▶ Required tasks
(1) List each different word beginning with "cheat" that appears in the source passage, title included. Ignore capitalization and give each word once.
(2) Use the source passage to answer these questions.
(a) What kind of homework did the boy copy from another student?
(b) From which course was the sophomore thrown out?
(c) What kind of awakening does the passage say the boy is in for?

▶ Source passage
Start of Block

Father Sues to Defend a Cheating Son

This is the most hilarious piece of news that I’ve read in a while. In LA, a student cheated and has been caught doing it. So now his father is suing the school for not celebrating his stupid cheater of a son:

At a high school school . . . a father is going to court to keep his son from facing the school’s discipline for cheating. No one is denying that the boy broke the rules, copying essay homework from another student, but the father’s argument is that the punishment — throwing the sophomore out of the English honors course — is too harsh because a regular English course doesn’t impress colleges as much as the more rigorous class.

“Cause we totally need this kind of a cheating fool among our college student. Some values this idiot family has.

I feel very sorry for the kid whose unprincipled loser of a father is teaching him that cheating is an acceptable way to go through life because there will always be a helicoptering adult who’ll defend your right to be as stupid and dishonest as you want. The boy is in for a very rude awakening.

Seriously, what are such parents thinking? Don’t they understand that they will be the first in line to sample the dishonesty they fostered in their own kid?

End of Block

▶ Data shown

Start of Block

Surrogate-model predictions

Within ML-HSE06, a nearest-neighbor pair of a Zn_C substitution and Al replacing a Si atom in 4H-SiC (remark: shallow levels aren't counted) is found to have a +1/0 level below the conduction band minimum of 2.44 eV.
Within ML-HSE06, Sn occupying one C site next to substitutional In on the C site in diamond (remark: shallow levels aren't counted) is found to have a charge transition level (0/-1) below the conduction band minimum of 1.84 eV.
Within ML-predicted HSE06, P substituting for S directly beside Ta occupying one W site in bulk 2H-WS2 (remark: shallow levels aren't counted) is found to have an energy of the -1/-2 transition below the conduction band bottom of 0.65 eV.
Within surrogate HSE06, P occupying one O site adjacent to a single Ge atom replacing Si in quartz (SiO2) in P3221 (remark: shallow levels aren't counted) is found to have a distance of the +2/+1 level below the conduction band of 6.47 eV.
Within surrogate HSE06, gallium in place of one zirconium atom next to a V_Zr vacancy in monoclinic ZrO2 in P21/c (remark: shallow levels aren't counted) is found to have a transition level below conduction band (+1/0) of 4.51 eV.
Within ML-estimated HSE06, a complex of a C_N substitution and Sb at an Al site in 2H-AlN (remark: shallow levels aren't counted) is found to have a depth of the +1/-1 level below the CBM of 1.23 eV.
Within ML-predicted HSE06, carbon at an oxygen site next to an extra, interstitial sodium atom in HfZrO4 in Pc (an ordered alloy) (remark: shallow levels aren't counted) is found to have a CBM-referenced depth of ε(-1/-3) of 0.05 eV.
Within ML-HSE06, a nearest-neighbor pair of Mn substituting for Ga and Be in place of one Zn atom in InGaZnO4 in P2/m (an ordered alloy) (remark: shallow levels aren't counted) is found to have a distance of the +1/0 level below the conduction band of 1.8 eV.
Within ML-predicted HSE06, Ge occupying one Al site and the Sn-on-Al substitution side by side in corundum (Al2O3) (remark: shallow levels aren't counted) is found to have a 0/-2 thermodynamic level below the CBM of 1.95 eV.
Within ML-HSE06, Al on Hf's site next to Mn on Hf's site in monoclinic HfO2 in P21/c (remark: shallow levels aren't counted) is found to have a charge transition level (+1/0) below the conduction band minimum of 4.8 eV.
A complex of substitutional I on the O sublattice and substitutional Zr on the Y sublattice in cubic Y2O3 was studied in surrogate HSE06 (remark: shallow levels aren't counted), where its -1/-2 thermodynamic level below the CBM equals 0.31 eV.
Within ML-predicted HSE06, phosphorus on the oxygen site beside carbon substituting for germanium in hexagonal GeO2 (remark: shallow levels aren't counted) is found to have a +3/+2 level below the conduction band minimum of 3.79 eV.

End of Block

▶ Answers below
(1)
- cheating
- cheated
- cheater

(2)
(a) Essay homework
(b) The English honors course
(c) A very rude one